The Burmese Fairy Tale
- From: Mg Myanmar <mgmyanmar@xxxxxxxxxxx>
- Date: Mon, 13 Aug 2007 14:35:51 -0700
The Burmese Fairy Tale
By Ma Thanegi
FAR EASTERN ECONOMIC REVIEW FEBRUARY 19, 1998 THE 5TH COLUMN
(The writer is a pro-democracy activist and former political prisoner.
She lives in Rangoon.)
Like many Burmese, l am tired of living in a fairy tale. For years,
outsiders portrayed the troubles of my country as a morality play:
good against evil, with no shade of gray in between-a simplistic
picture, but one the world believes. The response of the West has been
equally simplistic: It wages a moral crusade against evil, using such
"magic wands" as sanctions and boycotts.
But for us, Burma is no fairy-tale land with a simple solution to its
problems. We were isolated for 26 years under socialism and we
continue to lack a modern economy. We are tired of wasting time.
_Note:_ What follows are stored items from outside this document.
{"compound": "Fe₂PtNi", "space_group": "#65", "system": "(010) in-plane biaxial strain of -3%", "method": "EAM (force field)", "energy relative to the unstrained cell [meV/atom]": 8.875, "mean in-plane stress, positive in tension [GPa]": -4.438}
{"compound": "GaAlN₂", "space_group": "#8", "method": "r2SCAN", "hole mass (harmonic mean over directions) [m_e]": 0.661}
{"compound": "Al2AsBi", "space_group": "P3m1", "method": "PBE", "remark": "without LO-TO splitting", "highest zone-center phonon frequency [cm⁻¹]": 338}
{"compound": "Fe6GeAs", "space_group": "R-3m", "method": "PET-OMat-S (machine-learned potential)", "elastic constant C44 [GPa]": 57.95}
{"compound": "Bi₂InGaO₆", "space_group": "#187", "method": "PBEsol0", "computed smallest direct gap [eV]": 3.710}
{"compound": "GeBiSbTe4", "system": "sheet", "method": "r2SCAN", "remark": "doubtful", "ionization potential [eV]": 5.28}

If we
are to move forward, to modernize, then we need everyone to face
facts.
That may sound like pro-government propaganda, but I haven't changed
since I joined the democracy movement in August 1988. I have lived
most of my life under the 1962-88 socialist regime-another fairy tale,
this one of isolation. In 1988 we knew it was time to join the world.
Thousands of us took to the streets and I joined the National League
for Democracy and worked as an aide to Aung San Suu Kyi.
I worked closely with Ma Suu, as we all called her, for nearly a year.
I campaigned with her until July 20, 1989, when she was put under
house arrest and I was sent to Insein Prison in Rangoon, where I spent
nearly three years.
I have no regrets about going to jail and blame no one for it. It was
a price we knew we might have to pay. But my fellow former political
prisoners and I are beginning to wonder if our sacrifices have been
worthwhile. Almost a decade after it all began, we are concerned that
the work we started has been squandered and the momentum wasted.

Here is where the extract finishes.